Absolutely correct - Gold and foreign currency reserves are a relic of the Breton Woods fixed exchange mechanism. Unless the RBA or any Central Bank or Currency Board intends to conduct a dirty float the RBA should transfer all those assets to the Futures Fund for investment . Incidentally , since fixed exchange rates were abandoned , is there a need for the IMF , an organisation set up after Breton Woods , to lend foreign exchange & stabilise currencies within the agreed exchange rates .

Peter Sheumack
November 04, 2018

We dig so much gold up on our own land , why get rid of it ?
Build our gold reserve up for bad times in the future , come on work it out you're the one that is suppose to know all the in & out of these things

James Chan
October 18, 2018

Thank you Jordan Eliseo for the most predictable article of 2018.

Back to reality, we have RBA reserves to balance the sometimes wild economic swings.

In 2008, 2009, and 2010, when things were a bit crazy, the RBA lost or gained +$5 billion in each of those years. But Jordan is very excited about that happening once with gold last century.

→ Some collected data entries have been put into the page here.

{"compound": "ordered SrZr₀.₅Hf₀.₅O₃", "space_group": "C2/m", "method": "HSE06", "mean atomic volume [A^3/atom]": 14}
{"compound": "antimony", "space_group": "Im3̄m", "system": "under 4 GPa", "measured": "Sb (R-3m) at ambient pressure: volume = 30.14 Å³/atom (diffraction)", "method": "PBEsol", "mean atomic volume [A^3/atom]": 25}
{"compound": "InGa2BP4", "space_group": "P1", "method": "HSE06", "mean atomic volume [A^3/atom]": 19}
{"compound": "UO₂H₂", "space_group": "R3̄m", "method": "LDA", "mean atomic volume [A^3/atom]": 14}
{"compound": "Rb₂NbCl₆", "space_group": "Fm3̄m", "method": "r2SCAN", "mean atomic volume [A^3/atom]": 28}
{"compound": "Cr₂ZrS₄", "space_group": "C2/m", "system": "AFM stacking of FM (100) layers", "method": "r2SCAN", "mean atomic volume [A^3/atom]": 19}
{"compound": "Ga2AlP3", "space_group": "Cm", "method": "PBEsol+D3", "mean atomic volume [A^3/atom]": 20}
{"compound": "Co", "space_group": "Fm-3m", "measured": "volume = 11.13 Å³/atom (diffraction)", "method": "MEAM (force field)", "mean atomic volume [A^3/atom]": 11}
{"compound": "rock-salt RbF", "space_group": "Fm-3m", "measured": "volume = 22.43 Å³/atom (diffraction)", "method": "PBEsol", "mean atomic volume [A^3/atom]": 22}
{"compound": "CrSbF₆", "space_group": "R3̄", "method": "SevenNet-l3i5 (machine-learned potential)", "mean atomic volume [A^3/atom]": 16}
{"compound": "V₅Co", "space_group": "Cmmm", "system": "-0.75% (001) biaxial strain", "method": "PET-OMat-S (machine-learned potential)", "mean atomic volume [A^3/atom]": 13}
{"compound": "Ge₃SSe₂Te₃", "space_group": "P3m1", "method": "r²SCAN+rVV10", "mean atomic volume [A^3/atom]": 25}
{"compound": "In4NPSb2", "space_group": "R3m", "system": "+3% biaxial strain in the (0001) plane", "method": "PBEsol", "mean atomic volume [A^3/atom]": 28}
{"compound": "Pt₇Cu", "space_group": "Fm3̄m", "system": "[111] axis strained uniaxially by +2%", "measured": "unstrained Pt7Cu (Fm-3m): volume = 14.77 Å³/atom (diffraction)", "method": "PBEsol", "mean atomic volume [A^3/atom]": 15}
{"compound": "Y3Ni2MnAl3", "space_group": "P-62m", "system": "-0.75% biaxial strain in the (0001) plane", "method": "MACE-MPA-0 (machine-learned potential)", "mean atomic volume [A^3/atom]": 19}
{"compound": "CaRh3Ge2", "space_group": "P6/mmm", "system": "-2% uniaxial strain along [0001]", "method": "PBEsol", "mean atomic volume [A^3/atom]": 17}
{"compound": "GePb₅C₅Sn", "space_group": "Pmm2", "method": "SevenNet-l3i5 (machine-learned potential)", "mean atomic volume [A^3/atom]": 20}
{"compound": "LaAg₂Ga₂", "space_group": "I4/mmm", "method": "r2SCAN", "mean atomic volume [A^3/atom]": 21}
{"compound": "tetradymite-type Bi2Te2Se", "space_group": "R-3m", "system": "+1.5% uniaxial strain along [11-20]", "method": "PET-MAD-S 1.6+D3(BJ) (machine-learned potential)", "mean atomic volume [A^3/atom]": 33}
{"compound": "BeZn₅S₅Se", "space_group": "P3m1", "method": "PBEsol", "mean atomic volume [A^3/atom]": 19}
{"compound": "ordered Ga₀.₈₇₅Al₀.₁₂₅Te₀.₃₇₅Se₀.₆₂₅", "space_group": "P3m1", "method": "MACE-MPA-0+D3(BJ) (machine-learned potential)", "mean atomic volume [A^3/atom]": 26}
{"compound": "TaVIr10", "space_group": "Imm2", "system": "+3.6% biaxial strain in the (001) plane", "method": "PET-OMat-S (machine-learned potential)", "mean atomic volume [A^3/atom]": 15}
{"compound": "CoBiO₃", "space_group": "Pm3̄m", "method": "AM05", "remark": "doubtful", "mean atomic volume [A^3/atom]": 11}
{"compound": "CrFe₃", "space_group": "Pm3̄m", "method": "MACE-MPA-0 (machine-learned potential)", "mean atomic volume [A^3/atom]": 11}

Computed values

At the r2SCAN+rVV10 level, monoclinic K2Np2HfSe6 in #12 shows an electron effective mass of 0.45 m_e.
Simulation summary

Crystal	Symmetry	System	measured	Functional	Remark	Result
RbOH·H₂O	Cmc2₁, No. 36	-	-	r²SCAN+D3	-	density 2.98 g/cm³; energy above competing phases -48 meV/atom
Li2Ba2Y3H12	I4mm	-	-	DFT-r2SCAN	-	net magnetic moment 0.00 μB per atom
Na3CuF4	Cm	-	-	r²SCAN+rVV10	-	formation energy -2.52 eV per atom
Mn2F3	P-3m1	-	-	r²SCAN+U	-	formation energy -2.50 eV per atom
Li₂NaP₃Zn₃	R3m, No. 160	no spin	-	r²SCAN+rVV10	-	formation energy -0.51 eV per atom
rutile-type iron difluoride	-	-	ordered moment = 4 μB (for Fe, 23 K); FeF2 (amorphous): saturation moment per atom = 1.3 μB (film, approximate; saturated at high field, below 21 K, magnetization)	DFT-r2SCAN	-	largest atomic moment 3.39 μB; magnetisation 0.00 T; lead of parallel spins over the best other order -34 meV per magnetic atom
FeMn₄Sb₅	C2/c, No. 15	transition: Curie	-	PBE disordered spins, mean field	-	mean-field Curie temperature from disordered spins 599 K
PPd₂Zn	Pmn2₁, No. 31	-	-	DFT-r2SCAN	-	net magnetic moment 0.00 μB per atom
rubidium tetrachloroaurate(III)	I4/mcm, No. 140	-	RbAuCl4 (layered ABX4 type, monoclinic, C2/c): optical gap = 2.37 eV (powder absorption spectroscopy)	DFT-HSE06	-	calculated band gap 2.89 eV
HfTaW6Mo	P-3m1	-	-	DFT-r2SCAN	-	calculated band gap 0.00 eV
TiTaN2	P63/mmc	-	-	DFT-PBE	-	density 10.47 g/cm³; cohesive energy 7.37 eV/atom; states at Fermi level 0.64 per eV per atom
SbSeI	Pnma	gap: HSE06, wavelength: 589, thickness: 500	-	r²SCAN with independent particles and HSE06's gap, where absorption reaches 1 per μm	by direct transitions alone, 0.11 eV above the indirect gap	photon energy at which absorption reaches 1 per μm 2.03 eV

The RBA reserves aren't there to make a profit. The idea that more gold should make up for the "paucity of yield on offer in sovereign bonds" and so on, reveals a fundamental lack of knowledge about the RBA and why central banks hold reserves.

SMSF Trustee
June 12, 2018

There are false assumptions stated or embedded in this article about why we have foreign exchange reserves. They're not earning income - so what? It's preserving their capital value and their liquidity that matters most. We need to hold more reserves for 'rough times' - why? so we can stop the currency falling and thus helping us through the rough times? No thank you.

Try reading this article from 2012 for a more complete understanding of what foreign reserves are there for and why more gold serves almost none of the requirements.

http://www.rba.gov.au/publications/bulletin/2012/dec/pdf/bu-1212-7.pdf

Ben
June 08, 2018

Great article today. Just wondering your thoughts as to whether or not the RBA make take this on board and perhaps even act on it, in the hope of therefore not even pondering the thought of increasing the cash rate, hence our mortgage interest rates? Of course the cash rate isn't going to increase 'til late 2019... but to nip it in the but by increasing our Gold Assets surely our economy is to benefit?

Felix Huxley
June 07, 2018

I think you are missing the deeper point about Central Banks offloading gold. It is no longer "money" in any practical sense. When it was "money" it was responsible for severe boom/bust cycles in European and US economies, deflation and a significant contributor to depressions, recessions, stagnant living standards and high unemployment, including the 1930's.

Ditching physical gold as money as well as the gold standard has liberated modern economies to target sufficient inflation to keep economies growing and we would not be enjoying our living standards had we maintained the fixation on tying our economic capacity to the supply of a shiny metal used primarily for jewellery.

The fact that Central Banks missed out on appreciation of value shortly after reducing their holdings in the 1990's is irrelevant because capital appreciation is not and should not be the purpose of reserves or money.